Topological susceptibility and axion potential in two-flavor superconductive quark matter

TL;DR

This paper investigates the axion potential and topological susceptibility in two-flavor color superconducting quark matter using a Nambu-Jona-Lasinio-like model, revealing phase transitions and analytical expressions for axion properties at high density.

Contribution

It provides the first analytical calculation of the topological susceptibility and axion mass in the superconductive phase of dense QCD.

Findings

Topological susceptibility remains finite at finite temperature.

Axion mass is directly related to the topological susceptibility in the superconductive phase.

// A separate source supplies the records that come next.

Task: estimate the ML-r2SCAN with HSE06 band edges result for the point defect Hᵢ in natrotantite (Na₂Ta₄O₁₁) (in the growth limit that most favours this defect) (remark: further charges may be stable).
Answer: defect formation energy of the +1 charge state for EF at the valence band edge -2.39 eV

Task: estimate the ML-r2SCAN+rVV10 with HSE06 band edges result for the point defect Sr_K in KAuSe (Cmcm) (in the growth limit that most favours this defect) (remark: further charges may be stable).
Answer: defect formation energy of the +1 charge state for EF at the valence band edge -0.27 eV

Task: estimate the ML-r2SCAN with HSE06 band edges result for Ti on Cr's site in LiCrTiO4 (P4322) (in the growth that favours it most) (remark: further charges may be stable).
Answer: defect formation energy of the +1 charge state for EF at the valence band edge -1.26 eV

Task: estimate the ML-r2SCAN with HSE06 band edges result for Si on B's site in CuBSe2 (I-42d) (in the growth that favours it most) (remark: further charges may be stable).
Answer: defect formation energy of the +1 charge state for EF at the valence band edge 0.60 eV

Q: What does ML-r2SCAN with HSE06 band edges give for the point defect F_O in ZnPtO₃ (R3c) (in the growth limit that most favours this defect) (remark: further charges may be stable)?
A: The defect formation energy of the +1 charge state for EF at the valence band edge is -0.25 eV.

Q: What does ML-r2SCAN with HSE06 band edges give for the point defect V_P in Cd₂GeSiP₄ (I-4) (in the growth limit that most favours this defect) (remark: further charges may be stable)?
A: The defect formation energy of the +1 charge state for EF at the valence band edge is 1.29 eV.

Task: estimate the ML-r2SCAN with HSE06 band edges result for the point defect Cl_O in K₂CeSi₃O₉ (P6₃/m) (in the growth limit that most favours this defect) (remark: further charges may be stable).
Answer: defect formation energy of the +1 charge state for EF at the valence band edge -1.46 eV

Q: What does ML-r2SCAN with HSE06 band edges give for the point defect V_Te in Pt₂ZnSiTe₂S₂ (C2) (in the growth limit that most favours this defect) (remark: further charges may be stable)?
A: The defect formation energy of the +1 charge state for EF at the valence band edge is 1.98 eV.

Task: estimate the ML-r2SCAN with HSE06 band edges result for N on O's site in MgZn2O3 (Imm2) (in the growth that favours it most) (remark: further charges may be stable).
Answer: defect formation energy of the +1 charge state for EF at the valence band edge 1.86 eV

Q: What does ML-r2SCAN with HSE06 band edges give for the point defect S_Sb in CsSnSb (Pnma) (in the growth limit that most favours this defect) (remark: further charges may be stable)?
A: The defect formation energy of the +1 charge state for EF at the valence band edge is 0.45 eV.

Task: estimate the ML-r2SCAN with HSE06 band edges result for a neodymium-on-lead substitution in ordered PbZr0.5Ti0.5O3 (R3m) (in the growth regime where the defect forms most readily) (remark: further charges may be stable).
Answer: defect formation energy of the +1 charge state for EF at the valence band edge -1.91 eV

Q: What does ML-r2SCAN with HSE06 band edges give for the point defect Hᵢ in Si₃Sb₄ (Fd-3m) (in the growth limit that most favours this defect) (remark: further charges may be stable)?
A: The defect formation energy of the +1 charge state for EF at the valence band edge is 1.38 eV.

Q: What does ML-r2SCAN+rVV10 with HSE06 band edges give for the point defect N_Se in RbAgSe₄ (P2₁2₁2₁) (in the growth limit that most favours this defect) (remark: further charges may be stable)?
A: The defect formation energy of the +1 charge state for EF at the valence band edge is 2.95 eV.

Task: estimate the ML-r2SCAN with HSE06 band edges result for the point defect Hᵢ in SrCN₂ (R-3m) (in the growth limit that most favours this defect) (remark: further charges may be stable).
Answer: defect formation energy of the +1 charge state for EF at the valence band edge -0.36 eV

Task: estimate the ML-r2SCAN with HSE06 band edges result for the point defect Se_Ga in CsGa(SeO₄)₂ (R-3) (in the growth limit that most favours this defect) (remark: further charges may be stable).
Answer: defect formation energy of the +1 charge state for EF at the valence band edge -2.37 eV

Q: What does ML-r2SCAN with HSE06 band edges give for the point defect Mg_Cu in BiCuPdSe₃ (P2₁2₁2₁) (in the growth limit that most favours this defect) (remark: further charges may be stable)?
A: The defect formation energy of the +1 charge state for EF at the valence band edge is -0.05 eV.

Q: What does ML-r2SCAN+rVV10 with HSE06 band edges give for Si on Al's site in LiLaAlAsSe5 (Pna21) (in the growth that favours it most) (remark: further charges may be stable)?
A: The defect formation energy of the +1 charge state for EF at the valence band edge is -0.67 eV.

Q: What does ML-r2SCAN+rVV10 with HSE06 band edges give for the point defect Mg_Sb in K₂AgSb (Cmcm) (in the growth limit that most favours this defect) (remark: further charges may be stable)?
A: The defect formation energy of the +1 charge state for EF at the valence band edge is 1.19 eV.

Task: estimate the ML-r2SCAN with HSE06 band edges result for the point defect Sb_Sn in Sr₄Hf₃SnO₁₂ (P-1) (in the growth limit that most favours this defect) (remark: further charges may be stable).
Answer: defect formation energy of the +1 charge state for EF at the valence band edge -3.35 eV

Q: What does ML-r2SCAN with HSE06 band edges give for the point defect Sᵢ in Y₄As₂S₃ (P-3m1) (in the growth limit that most favours this defect) (remark: further charges may be stable)?
A: The defect formation energy of the +1 charge state for EF at the valence band edge is 1.77 eV.

Q: What does ML-r2SCAN with HSE06 band edges give for the point defect V_As in BeSnAs₂ (I-42d) (in the growth limit that most favours this defect) (remark: further charges may be stable)?
A: The defect formation energy of the +1 charge state for EF at the valence band edge is 1.43 eV.

Q: What does ML-r2SCAN+rVV10 with HSE06 band edges give for the point defect N_Se in SiSeS (P2₁/c) (in the growth limit that most favours this defect) (remark: further charges may be stable)?
A: The defect formation energy of the +1 charge state for EF at the valence band edge is 2.68 eV.

Task: estimate the ML-r2SCAN+rVV10 with HSE06 band edges result for the point defect Mg_Mn in Mn₂SiTe₃ (Cc) (in the growth limit that most favours this defect) (remark: further charges may be stable).
Answer: defect formation energy of the +1 charge state for EF at the valence band edge 0.37 eV

Q: What does ML-r2SCAN+rVV10 with HSE06 band edges give for the point defect Al_In in ScInS₃ (Cmc2₁) (in the growth limit that most favours this defect) (remark: further charges may be stable)?
A: The defect formation energy of the +1 charge state for EF at the valence band edge is 0.36 eV.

Phase transition involves rotation of scalar condensate into a pseudo-scalar one.

Abstract

We study the potential of the axion, $a$, of Quantum Chromodynamics, in the two-flavor color superconducting phase of cold and dense quark matter. We adopt a Nambu-Jona-Lasinio-like model. Our interaction contains two terms, one preserving and one breaking the $U(1)_A$ symmetry: the latter is responsible of the coupling of axions to quarks. We introduce two quark condensates, $h_L$ and $h_R$, describing condensation for left-handed and right-handed quarks respectively; we then study the loci of the minima of the thermodynamic potential, $\Omega$, in the $(h_L,h_R)$ plane, noticing how the instanton-induced interaction favors condensation in the scalar channel when the $\theta-$angle, $\theta=a/f_a$, vanishes. Increasing $\theta$ we find a phase transition where the scalar condensate rotates into a pseudo-scalar one. We present an analytical result for the topological susceptibility, $\chi$, in the superconductive phase, which stands both at zero and at finite temperature. Finally, we compute the axion mass and its self-coupling. In particular, the axion mass $m_a$ is related to the full topological susceptibility via $\chi=m_a^2 f_a^2$, hence our result for $\chi$ gives an analytical result for $m_a$ in the superconductive phase of high-density Quantum Chromodynamics.